The Pentagon is stuffing communications gear into a hollowed-out section of Cheyenne Mountain as a contingency against a newer kind of weapon. Defense One’s Marcus Weisgerber: “The gear is being moved into Cheyenne Mountain to protect it from electromagnetic pulses, said Adm. William Gortney, commander of U.S. Northern Command and NORAD… Last week, the Pentagon awarded defense firm Raytheon a $700-million contract to install new equipment inside the mountain...

“The Colorado complex is the embodiment of the Cold War, an era when bunkers were built far and wide to protect people and infrastructure. Cheyenne Mountain was the mother of these fallout shelters, a command center buried deep to withstand a Soviet nuclear bombardment…” Read the rest, here.

Adm. Gortney: Russia is “messaging us that they are a global power…and it wouldn’t surprise me” if they sent bomber flights through the Gulf of Mexico.
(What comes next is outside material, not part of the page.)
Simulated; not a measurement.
{"formula": "BaMn2As2", "space_group": "I4/mmm", "property": "sound speeds, the Debye temperature, and rough estimates of the thermal conductivity", "method": {"name": "Christoffel's equation for sound, starting from the crystal as relaxed in PBE+D3", "program": "dft", "run_in": "PBE+D3", "by_quantity": ["Debye temperature, longitudinal speed of sound, transverse speed of sound: PBE+D3, from the elastic constants"], "in_general": "The elastic constants, from strained cells in the ground state's own method, give the speeds and the Debye temperature. Cahill's model gives the conductivity of a glass, and Slack's formula a rough one for the crystal, with no scattering calculated and the anharmonicity guessed from Poisson's ratio. In our test on 51 measured crystals, with r²SCAN's elastic constants, Slack's was typically off by a factor of 2.6, either way. The ground state's own program gives the stresses. Our own scripts fit the elastic constants to them, and apply the published formulas."}, "values": {"longitudinal_sound_speed_of_a_polycrystal_in_km/s": 4.01, "shear_sound_speed_of_a_polycrystal_in_km/s": 2.35, "Debye_mean_of_the_sound_speeds_in_km/s": 2.6, "highest_sound_speed_in_any_direction_in_km/s": 4.16, "lowest_sound_speed_in_any_direction_in_km/s": 2.1, "acoustic_impedance_of_a_polycrystal_in_MRayl": 24.8, "Debye_temperature_from_the_elastic_constants_in_K": 279, "least_lattice_thermal_conductivity_at_300_K_by_Cahill's_model_in_W/(m_K)": 0.6, "lattice_thermal_conductivity_at_300_K_by_Slack's_formula_in_W/(m_K)": null}, "structure": {"cell": {"a": 4.035, "c": 13.089}, "sites": [["Ba", "2a", 0, 0, 0], ["Mn", "4d", 0, 0.5, 0.25], ["As", "4e", 0, 0, 0.3592]], "relaxed_in": "PBE+D3", "starting_structure": "a calculated one from the Materials Project"}, "notes_on_the_results": {"notes": ["Sound, from the elastic constants by the DFT code's PBE+D3: in a polycrystal 4.01 km/s lengthwise and 2.35 in shear, from a bulk modulus of 53.8 GPa, a shear modulus of 34.2 GPa and a density of 6.19 g/cm³. Its acoustic impedance is 24.8 MRayl.", "The three waves' speeds in km/s are 4.16, 2.51 and 2.36 along a; 3.59, 2.36 and 2.36 along c. Over all directions they range from 2.10 to 4.16.", "Debye temperature: 279 K, from a mean speed of 2.60 km/s, which is over the single crystal's directions and weights the slowest waves most.", "Cahill's model gives 0.60 W/(m K) at 300 K for the conductivity that its lattice would have as a glass, which is roughly the least that it could have.", "In PBE+D3 it is a metal, whose electrons carry and scatter heat, so Slack's estimate is left out."]}, "run_times": {"this_calculation": ["PBE+D3 relaxation in a fixed cell for the elastic constants, 5 runs (5 atoms, 17×17×17 k-mesh, spin-polarised): from 29 s (1 step) to 8.7 min (5 steps) on 16 vCPUs, summing to 21 min."]}}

Defense News’ Aaron Mehta, here.

Also: North Korea has a "road-mobile KN-08 intercontinental ballistic missile" that they could easily place a small nuclear bomb upon, Gortney said. Bloomberg’s Tony Capaccio with more, here.

And despite warnings from Pyongyang, activists have sent DVDs of the antagonistic comedy “The Interview” across the border and into North Korea via balloons. AFP, here.

AP: Two CIA officials should be criminally charged, Pakistan says: A Pakistani judge on Tuesday ordered that criminal charges be filed against a former CIA lawyer who oversaw its drone program and the one-time chief agency operative in Islamabad over a 2009 strike that killed two people. Former acting general counsel John A. Rizzo and ex-station chief Jonathan Bank must face charges including murder, conspiracy, terrorism and waging war against Pakistan, Justice Shaukat Aziz Siddiqui of the Islamabad High Court ruled. A court clerk and a lawyer involved the case, Mirza Shahzad Akbar, confirmed details of the judge's ruling.” More here.

Meantime, the U.S. and Pakistan move closer on a billion-dollar helicopter deal. Reuters: “…U.S. authorities notified Congress of a proposal to supply helicopters and missiles to sharpen up Pakistan's counter-terrorism efforts. U.S. ally Pakistan, a nuclear-armed nation of 180 million people, is fighting a Taliban insurgency in its northwest, a separatist insurgency along its Iranian border in the west, and has a heavily militarized and disputed border with arch rival India in the east.

“The $952 million proposal involves the United States supplying Pakistan with 15 AH-1Z attack helicopters, 1,000 Hellfire missiles, engines, targeting and positioning systems and other equipment. But negotiations are not complete.” More here.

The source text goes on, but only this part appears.